### YOUR TASK
Needed from the data below: every line from the one with "Cu3CdO4 in Pm-3n, temperature: 300, grain: 50" up to and including the one with "Mg₂CdAs₂ in I4₁/acd, temperature: 300", repeated exactly and with nothing else.

------------------------------

NaVO₂ in R3̄m, temperature: 300 by Boltzmann equation in PET-OMat, on a structure that the potential relaxed and DFT didn't => relative coherence contribution to the lattice thermal conductivity at 300 K (BTE, machine-learned potential) 3.18 %, four-phonon scattering fraction for heat-carrying phonons at 300 K (BTE, MLIP) 10.1 %, κ-weighted median phonon MFP (MLIP, BTE, 300 K) 9.4 nm, κ_lat (a axis, 300 K, MLIP-BTE) 11.79 W/m·K, MLIP-BTE κ_l ∥ b at 300 K 11.79 W/m·K, lattice thermal conductivity along the c axis at 300 K (BTE, MLIP) 5.89 W/m·K
WSi₄O₁₁ in I4, temperature: 300 by Boltzmann equation in PET-MAD, on a structure that the potential relaxed and DFT didn't => relative coherence contribution to the lattice thermal conductivity at 300 K (BTE, machine-learned potential) 38.78 %, four-phonon scattering fraction for heat-carrying phonons at 300 K (BTE, MLIP) 22.9 %, κ-weighted median phonon MFP (MLIP, BTE, 300 K) 2.7 nm, κ_lat (a axis, 300 K, MLIP-BTE) 1.58 W/m·K, MLIP-BTE κ_l ∥ b at 300 K 1.58 W/m·K, lattice thermal conductivity along the c axis at 300 K (BTE, MLIP) 1.91 W/m·K
Cu3CdO4 in Pm-3n, temperature: 300, grain: 50 by Boltzmann equation in PET-OMat, on a structure that the potential relaxed and DFT didn't => relative coherence contribution to the lattice thermal conductivity at 300 K (BTE, machine-learned potential) 10.64 %, four-phonon scattering fraction for heat-carrying phonons at 300 K (BTE, MLIP) 6.4 %, κ-weighted median phonon MFP (MLIP, BTE, 300 K) 19.5 nm, κ_lat (a axis, 300 K, MLIP-BTE) 5.76 W/m·K, MLIP-BTE κ_l ∥ b at 300 K 5.76 W/m·K, lattice thermal conductivity along the c axis at 300 K (BTE, MLIP) 5.76 W/m·K
Mg₂CdAs₂ in I4₁/acd, temperature: 300 by Boltzmann equation in PET-MAD, on a structure that the potential relaxed and DFT didn't => relative coherence contribution to the lattice thermal conductivity at 300 K (BTE, machine-learned potential) 27.24 %, four-phonon scattering fraction for heat-carrying phonons at 300 K (BTE, MLIP) 6.5 %, κ-weighted median phonon MFP (MLIP, BTE, 300 K) 93.3 nm, κ_lat (a axis, 300 K, MLIP-BTE) 0.90 W/m·K, MLIP-BTE κ_l ∥ b at 300 K 0.90 W/m·K, lattice thermal conductivity along the c axis at 300 K (BTE, MLIP) 0.98 W/m·K
Ag2MgSnTe4 in I-4, temperature: 300 by Boltzmann equation in PET-MAD, on a structure that the potential relaxed and DFT didn't => relative coherence contribution to the lattice thermal conductivity at 300 K (BTE, machine-learned potential) 5.31 %, four-phonon scattering fraction for heat-carrying phonons at 300 K (BTE, MLIP) 23.3 %, κ-weighted median phonon MFP (MLIP, BTE, 300 K) 68.1 nm, κ_lat (a axis, 300 K, MLIP-BTE) 1.34 W/m·K, MLIP-BTE κ_l ∥ b at 300 K 1.34 W/m·K, lattice thermal conductivity along the c axis at 300 K (BTE, MLIP) 1.28 W/m·K
TlCuO in I4/m, temperature: 300 by Boltzmann equation in PET-MAD, on a structure that the potential relaxed and DFT didn't => relative coherence contribution to the lattice thermal conductivity at 300 K (BTE, machine-learned potential) 19.64 %, four-phonon scattering fraction for heat-carrying phonons at 300 K (BTE, MLIP) 31.3 %, κ-weighted median phonon MFP (MLIP, BTE, 300 K) 9.4 nm, κ_lat (a axis, 300 K, MLIP-BTE) 0.67 W/m·K, MLIP-BTE κ_l ∥ b at 300 K 0.67 W/m·K, lattice thermal conductivity along the c axis at 300 K (BTE, MLIP) 0.80 W/m·K
Ga₃Al₅O₁₂ in Pm, temperature: 300 by Boltzmann equation in PET-MAD, on a structure that the potential relaxed and DFT didn't => relative coherence contribution to the lattice thermal conductivity at 300 K (BTE, machine-learned potential) 2.51 %, four-phonon scattering fraction for heat-carrying phonons at 300 K (BTE, MLIP) 3.2 %, κ-weighted median phonon MFP (MLIP, BTE, 300 K) 53.2 nm, κ_lat (a axis, 300 K, MLIP-BTE) 13.30 W/m·K, MLIP-BTE κ_l ∥ b at 300 K 28.56 W/m·K, lattice thermal conductivity along the c axis at 300 K (BTE, MLIP) 16.53 W/m·K
ZnWN₂ in P6₃mc, temperature: 300 by Boltzmann equation in PET-MAD, on a structure that the potential relaxed and DFT didn't => relative coherence contribution to the lattice thermal conductivity at 300 K (BTE, machine-learned potential) 0.46 %, four-phonon scattering fraction for heat-carrying phonons at 300 K (BTE, MLIP) 7.3 %, κ-weighted median phonon MFP (MLIP, BTE, 300 K) 40.6 nm, κ_lat (a axis, 300 K, MLIP-BTE) 32.25 W/m·K, MLIP-BTE κ_l ∥ b at 300 K 32.25 W/m·K, lattice thermal conductivity along the c axis at 300 K (BTE, MLIP) 10.34 W/m·K
YIn₄GaN₆ in R3m, temperature: 300, grain: 50 by Boltzmann equation in PET-MAD, on a structure that the potential relaxed and DFT didn't => relative coherence contribution to the lattice thermal conductivity at 300 K (BTE, machine-learned potential) 2.00 %, four-phonon scattering fraction for heat-carrying phonons at 300 K (BTE, MLIP) 5.0 %, κ-weighted median phonon MFP (MLIP, BTE, 300 K) 187.5 nm, κ_lat (a axis, 300 K, MLIP-BTE) 21.50 W/m·K, MLIP-BTE κ_l ∥ b at 300 K 21.50 W/m·K, lattice thermal conductivity along the c axis at 300 K (BTE, MLIP) 23.11 W/m·K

------------------------------

### RESPONSE
Cu3CdO4 in Pm-3n, temperature: 300, grain: 50 by Boltzmann equation in PET-OMat, on a structure that the potential relaxed and DFT didn't => relative coherence contribution to the lattice thermal conductivity at 300 K (BTE, machine-learned potential) 10.64 %, four-phonon scattering fraction for heat-carrying phonons at 300 K (BTE, MLIP) 6.4 %, κ-weighted median phonon MFP (MLIP, BTE, 300 K) 19.5 nm, κ_lat (a axis, 300 K, MLIP-BTE) 5.76 W/m·K, MLIP-BTE κ_l ∥ b at 300 K 5.76 W/m·K, lattice thermal conductivity along the c axis at 300 K (BTE, MLIP) 5.76 W/m·K
Mg₂CdAs₂ in I4₁/acd, temperature: 300 by Boltzmann equation in PET-MAD, on a structure that the potential relaxed and DFT didn't => relative coherence contribution to the lattice thermal conductivity at 300 K (BTE, machine-learned potential) 27.24 %, four-phonon scattering fraction for heat-carrying phonons at 300 K (BTE, MLIP) 6.5 %, κ-weighted median phonon MFP (MLIP, BTE, 300 K) 93.3 nm, κ_lat (a axis, 300 K, MLIP-BTE) 0.90 W/m·K, MLIP-BTE κ_l ∥ b at 300 K 0.90 W/m·K, lattice thermal conductivity along the c axis at 300 K (BTE, MLIP) 0.98 W/m·K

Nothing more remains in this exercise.